What to work on →
List every place name that appears in the article on cold-weather fish kills below.

ST. PETERSBURG -- The recent chilly weather has wreaked havoc with local fish populations. In a period of 48 hours last week, state officials received more than 50 calls concerning fish kills up and down the coast.

Plummeting temperatures have killed hundreds, perhaps thousands, of ladyfish, jack crevalle and snook. But it is the last species, the coveted linesider, that causes anglers the most concern.

Historically, the worst cold fronts occur in late December and January. That's why state officials changed the closed season for snook to Dec. 15-Jan. 31, to protect these fish when they are most vulnerable.

Snook don't like cold water. They prefer temperatures of 74-76 degrees. If the water dips below 65 degrees, snook become sluggish. If it drops another 10, they die.

One of the worst fish kills occurred Dec. 31, 1989. More than 60,000 snook died and it took years for the population to recover.

Local snook are particularly vulnerable to changes in weather. Tampa Bay lies at the northern terminus of the species' range and that is why we don't have the big snook like Charlotte Harbor, which seldom sees a killer freeze.

Given entries →

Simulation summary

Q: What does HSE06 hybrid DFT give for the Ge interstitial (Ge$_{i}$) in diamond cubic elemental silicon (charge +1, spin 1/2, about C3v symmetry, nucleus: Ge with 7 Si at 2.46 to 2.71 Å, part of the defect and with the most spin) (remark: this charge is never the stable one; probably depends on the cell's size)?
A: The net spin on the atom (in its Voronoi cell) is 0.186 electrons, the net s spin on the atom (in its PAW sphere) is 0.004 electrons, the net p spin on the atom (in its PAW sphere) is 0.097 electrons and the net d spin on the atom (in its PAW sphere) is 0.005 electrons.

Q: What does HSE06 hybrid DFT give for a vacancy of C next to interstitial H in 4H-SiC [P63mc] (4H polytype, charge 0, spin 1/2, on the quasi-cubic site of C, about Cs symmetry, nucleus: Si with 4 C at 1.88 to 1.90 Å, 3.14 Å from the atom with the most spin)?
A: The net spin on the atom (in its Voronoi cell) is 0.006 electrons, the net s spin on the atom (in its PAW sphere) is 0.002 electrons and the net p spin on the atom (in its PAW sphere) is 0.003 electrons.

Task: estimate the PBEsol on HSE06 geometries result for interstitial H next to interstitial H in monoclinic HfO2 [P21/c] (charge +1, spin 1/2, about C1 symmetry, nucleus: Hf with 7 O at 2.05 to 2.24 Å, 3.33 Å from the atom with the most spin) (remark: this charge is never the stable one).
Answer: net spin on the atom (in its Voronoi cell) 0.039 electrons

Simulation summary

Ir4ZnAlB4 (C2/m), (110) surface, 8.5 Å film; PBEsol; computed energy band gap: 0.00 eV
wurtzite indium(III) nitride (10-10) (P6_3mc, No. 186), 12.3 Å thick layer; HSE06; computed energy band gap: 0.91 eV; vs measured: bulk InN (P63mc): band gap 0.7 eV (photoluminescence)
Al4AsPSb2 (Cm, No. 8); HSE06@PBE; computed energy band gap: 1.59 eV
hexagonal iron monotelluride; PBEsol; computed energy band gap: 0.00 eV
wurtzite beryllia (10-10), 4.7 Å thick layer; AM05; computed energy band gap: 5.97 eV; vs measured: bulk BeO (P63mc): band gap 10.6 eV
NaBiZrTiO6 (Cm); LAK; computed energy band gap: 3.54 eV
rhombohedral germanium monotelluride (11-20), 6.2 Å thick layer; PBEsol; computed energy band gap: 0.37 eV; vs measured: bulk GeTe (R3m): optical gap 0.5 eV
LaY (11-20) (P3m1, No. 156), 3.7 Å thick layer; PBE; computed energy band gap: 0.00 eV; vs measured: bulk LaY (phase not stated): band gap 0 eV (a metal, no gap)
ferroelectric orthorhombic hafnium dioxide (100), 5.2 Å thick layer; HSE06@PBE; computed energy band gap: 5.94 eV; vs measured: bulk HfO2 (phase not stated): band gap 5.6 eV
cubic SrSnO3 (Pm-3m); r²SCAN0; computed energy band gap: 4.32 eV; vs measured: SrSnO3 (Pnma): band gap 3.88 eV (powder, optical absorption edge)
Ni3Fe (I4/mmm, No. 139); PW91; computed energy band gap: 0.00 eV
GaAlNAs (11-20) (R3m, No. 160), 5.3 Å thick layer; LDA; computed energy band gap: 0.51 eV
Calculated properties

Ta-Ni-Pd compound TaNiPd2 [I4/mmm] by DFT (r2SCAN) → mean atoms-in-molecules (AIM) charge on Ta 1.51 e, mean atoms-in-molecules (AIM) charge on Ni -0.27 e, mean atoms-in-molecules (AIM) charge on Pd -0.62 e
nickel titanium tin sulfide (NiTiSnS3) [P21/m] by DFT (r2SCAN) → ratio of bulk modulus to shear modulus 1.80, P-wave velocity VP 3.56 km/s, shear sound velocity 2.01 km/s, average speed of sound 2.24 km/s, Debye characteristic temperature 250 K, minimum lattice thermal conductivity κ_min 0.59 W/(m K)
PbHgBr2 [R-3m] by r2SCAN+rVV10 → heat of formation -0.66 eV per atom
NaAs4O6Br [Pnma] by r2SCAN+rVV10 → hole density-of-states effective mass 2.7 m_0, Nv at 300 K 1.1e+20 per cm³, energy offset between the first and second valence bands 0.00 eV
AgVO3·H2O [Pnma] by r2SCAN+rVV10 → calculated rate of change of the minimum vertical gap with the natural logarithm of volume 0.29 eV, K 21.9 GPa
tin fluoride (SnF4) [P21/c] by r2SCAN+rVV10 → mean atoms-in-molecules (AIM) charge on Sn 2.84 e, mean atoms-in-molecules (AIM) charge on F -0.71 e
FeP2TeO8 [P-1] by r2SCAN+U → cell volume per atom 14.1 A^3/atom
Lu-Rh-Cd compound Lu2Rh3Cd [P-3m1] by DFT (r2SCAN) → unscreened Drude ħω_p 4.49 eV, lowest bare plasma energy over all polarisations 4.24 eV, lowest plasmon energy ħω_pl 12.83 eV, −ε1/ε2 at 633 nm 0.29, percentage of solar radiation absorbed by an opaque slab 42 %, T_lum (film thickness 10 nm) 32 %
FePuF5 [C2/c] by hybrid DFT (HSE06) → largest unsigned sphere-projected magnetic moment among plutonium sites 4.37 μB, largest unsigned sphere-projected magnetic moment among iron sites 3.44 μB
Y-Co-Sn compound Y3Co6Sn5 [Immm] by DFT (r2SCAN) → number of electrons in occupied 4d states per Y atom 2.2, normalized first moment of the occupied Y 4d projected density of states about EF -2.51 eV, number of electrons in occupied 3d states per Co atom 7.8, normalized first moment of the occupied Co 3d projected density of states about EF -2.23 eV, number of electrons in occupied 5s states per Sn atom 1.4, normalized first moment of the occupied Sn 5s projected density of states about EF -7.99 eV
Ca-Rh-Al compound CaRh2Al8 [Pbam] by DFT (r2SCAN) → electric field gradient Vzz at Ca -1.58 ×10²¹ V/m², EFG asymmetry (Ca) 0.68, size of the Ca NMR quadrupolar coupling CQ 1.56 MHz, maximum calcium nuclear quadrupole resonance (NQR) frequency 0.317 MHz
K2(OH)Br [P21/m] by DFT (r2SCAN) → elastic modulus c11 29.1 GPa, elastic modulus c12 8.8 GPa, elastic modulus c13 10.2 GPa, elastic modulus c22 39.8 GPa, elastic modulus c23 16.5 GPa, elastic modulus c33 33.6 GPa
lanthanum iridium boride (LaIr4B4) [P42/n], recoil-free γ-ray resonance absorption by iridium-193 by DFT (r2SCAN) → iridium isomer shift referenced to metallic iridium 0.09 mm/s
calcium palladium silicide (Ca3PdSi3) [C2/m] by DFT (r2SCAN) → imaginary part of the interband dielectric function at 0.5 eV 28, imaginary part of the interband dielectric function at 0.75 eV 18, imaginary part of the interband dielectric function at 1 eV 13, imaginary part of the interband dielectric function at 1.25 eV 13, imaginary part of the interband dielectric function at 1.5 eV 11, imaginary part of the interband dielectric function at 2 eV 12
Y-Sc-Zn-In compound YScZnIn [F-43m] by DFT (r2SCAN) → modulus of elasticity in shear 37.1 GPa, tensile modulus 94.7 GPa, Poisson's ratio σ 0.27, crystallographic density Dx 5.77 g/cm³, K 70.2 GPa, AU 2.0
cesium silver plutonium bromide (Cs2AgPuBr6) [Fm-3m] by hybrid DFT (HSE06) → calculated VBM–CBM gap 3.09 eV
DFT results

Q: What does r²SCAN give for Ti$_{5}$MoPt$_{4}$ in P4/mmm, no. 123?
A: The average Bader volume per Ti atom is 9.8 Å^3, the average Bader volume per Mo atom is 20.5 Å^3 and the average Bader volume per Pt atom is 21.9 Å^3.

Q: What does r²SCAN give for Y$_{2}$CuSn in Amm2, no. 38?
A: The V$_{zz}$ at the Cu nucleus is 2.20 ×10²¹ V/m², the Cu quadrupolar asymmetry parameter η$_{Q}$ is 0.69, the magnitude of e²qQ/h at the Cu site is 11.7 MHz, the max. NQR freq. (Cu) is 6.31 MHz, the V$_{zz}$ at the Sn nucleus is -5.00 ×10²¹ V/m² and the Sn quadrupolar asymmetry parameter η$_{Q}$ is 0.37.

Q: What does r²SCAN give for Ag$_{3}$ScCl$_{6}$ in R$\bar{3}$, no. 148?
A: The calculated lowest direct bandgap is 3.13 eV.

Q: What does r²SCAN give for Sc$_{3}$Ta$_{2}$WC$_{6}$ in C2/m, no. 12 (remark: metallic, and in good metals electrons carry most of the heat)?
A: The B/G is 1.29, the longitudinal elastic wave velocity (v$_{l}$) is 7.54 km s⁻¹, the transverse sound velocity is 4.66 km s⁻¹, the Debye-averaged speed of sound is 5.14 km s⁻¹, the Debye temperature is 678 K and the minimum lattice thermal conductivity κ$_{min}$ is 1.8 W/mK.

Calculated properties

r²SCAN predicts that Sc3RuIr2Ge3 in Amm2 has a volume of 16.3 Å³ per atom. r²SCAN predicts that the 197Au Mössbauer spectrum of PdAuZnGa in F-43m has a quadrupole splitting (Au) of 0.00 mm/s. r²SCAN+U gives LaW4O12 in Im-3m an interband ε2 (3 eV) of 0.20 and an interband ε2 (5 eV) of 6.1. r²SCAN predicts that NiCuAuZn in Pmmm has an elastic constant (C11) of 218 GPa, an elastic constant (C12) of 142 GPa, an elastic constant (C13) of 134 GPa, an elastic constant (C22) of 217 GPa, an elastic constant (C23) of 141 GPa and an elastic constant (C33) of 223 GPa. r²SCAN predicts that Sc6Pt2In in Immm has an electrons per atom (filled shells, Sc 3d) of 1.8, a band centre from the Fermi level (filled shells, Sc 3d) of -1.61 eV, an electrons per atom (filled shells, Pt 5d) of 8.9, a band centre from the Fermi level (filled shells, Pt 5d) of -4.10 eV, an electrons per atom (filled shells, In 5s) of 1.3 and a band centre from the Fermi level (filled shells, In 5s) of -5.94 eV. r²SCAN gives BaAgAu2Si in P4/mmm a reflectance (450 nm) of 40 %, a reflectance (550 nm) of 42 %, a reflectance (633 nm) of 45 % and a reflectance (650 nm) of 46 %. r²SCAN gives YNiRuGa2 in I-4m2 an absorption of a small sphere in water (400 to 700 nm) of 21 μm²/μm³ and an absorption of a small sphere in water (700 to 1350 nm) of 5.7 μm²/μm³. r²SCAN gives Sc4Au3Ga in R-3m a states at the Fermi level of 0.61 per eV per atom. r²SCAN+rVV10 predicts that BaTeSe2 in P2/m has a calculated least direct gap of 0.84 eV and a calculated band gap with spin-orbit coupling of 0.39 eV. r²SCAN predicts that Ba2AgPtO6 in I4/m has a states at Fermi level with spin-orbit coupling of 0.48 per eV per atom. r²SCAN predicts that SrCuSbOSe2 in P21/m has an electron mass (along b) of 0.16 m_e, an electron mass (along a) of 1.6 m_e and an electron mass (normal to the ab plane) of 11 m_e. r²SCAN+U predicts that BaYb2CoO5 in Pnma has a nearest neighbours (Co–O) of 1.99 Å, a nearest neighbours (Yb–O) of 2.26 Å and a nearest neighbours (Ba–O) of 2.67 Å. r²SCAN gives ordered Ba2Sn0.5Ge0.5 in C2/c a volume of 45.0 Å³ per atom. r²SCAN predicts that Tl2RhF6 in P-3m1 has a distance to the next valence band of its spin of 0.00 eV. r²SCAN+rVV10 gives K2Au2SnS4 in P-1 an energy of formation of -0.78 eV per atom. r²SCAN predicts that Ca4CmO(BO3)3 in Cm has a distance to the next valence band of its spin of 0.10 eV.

Solution for this problem →
St. Petersburg, Tampa Bay, Charlotte Harbor